The problem with Powell's book is that when he wrote it, he was very much within the deeper stop mode of thought. He has since come to the conclusion that those stops are too deep, but that change of thinking is not reflected in the book.
 
All (non-saturation) deco dives work that way. It's just a question of where the line is between "fast" and "slow" -- more correctly, between "off-gas" and "on-gas". The "deep stop" debate you seem to be referencing is simply about where to position that line. Bubble-models typically place that line on the faster side of the spectrum (thus more tissue compartments continue to on-gas).

ETA: @kaylee_ann - have you had a chance to grab a copy of Powell's Deco For Divers yet? Highly recommended given your aspirations and the threads in which you seem to participate.
I’m talking about where the first stop is placed. My idea was if the first stop was just shallow enough for the slowest tissue to begin off gassing, and that’s where Suunto has their ceiling, if you went below their ceiling you’d increase deco.
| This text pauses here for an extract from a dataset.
Simulation summary

Co3InY3 [No. 63] / PBEsol+DMFT / calculated band gap: 0.0 eV
Ge2NiRu [No. 11] / HSE06 / density of states within about 0.2 eV of the Fermi level: 0.269 states/eV per atom
half-Heusler ErNiSb, +1% biaxial strain parallel to (110) / PBEsol / density of states within about 0.2 eV of the Fermi level: 2.630 states/eV per atom / mean Fermi velocity: 0.529 10⁵ m/s / spin polarisation near the Fermi level: -92.46 % / largest spin moment on one atom: 2.653 μB / energy relative to the unstrained cell: 2.256 meV/atom / mean in-plane stress, positive in tension: 1.645 GPa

Maybe something isn’t connecting here.
I actually have that book, and have read it many times! :)
 
The problem with Powell's book is that when he wrote it, he was very much within the deeper stop mode of thought. He has since come to the conclusion that those stops are too deep, but that change of thinking is not reflected in the book.
Yeah- latest I’ve read (or watched, rather) on deco theory is a talk from Dr. Simon Mitchell. I retained the other information like gradient factors and all that from Deco for Divers, but didn’t agree with the deep stop part of it.
 
My idea was if the first stop was just shallow enough for the slowest tissue to begin off gassing, and that’s where Suunto has their ceiling
That seems like a recipe for disaster since it effectively eliminates deco stops almost entirely. The slowest tissue hasn't absorbed nearly as much as the other tissues, so its equilibrium pressure is very near the surface.
 
I've said this more than once.
No need for books.
This place has links to salient papers on pubmed, esteemed mathematicians, esteemed software writers, esteemed decompression doctors and theorists and enough empirical data to draw conclusions from that are going to likely be more up to date and more scientifically rigorous than books that are oftentimes full of or containing outdated, disproved or useless decompression strategies.
 
That seems like a recipe for disaster since it effectively eliminates deco stops almost entirely. The slowest tissue hasn't absorbed nearly as much as the other tissues, so its equilibrium pressure is very near the surface.
I didn’t even think of that🤦🏻‍♀️lol
Eta I don’t even know why I said that. Because that wasn’t what I was saying in the original post…wtf idk I’m sick as a dog. Ignore me😂
 
I’m talking about where the first stop is placed. My idea was if the first stop was just shallow enough for the slowest tissue to begin off gassing, and that’s where Suunto has their ceiling, if you went below their ceiling you’d increase deco.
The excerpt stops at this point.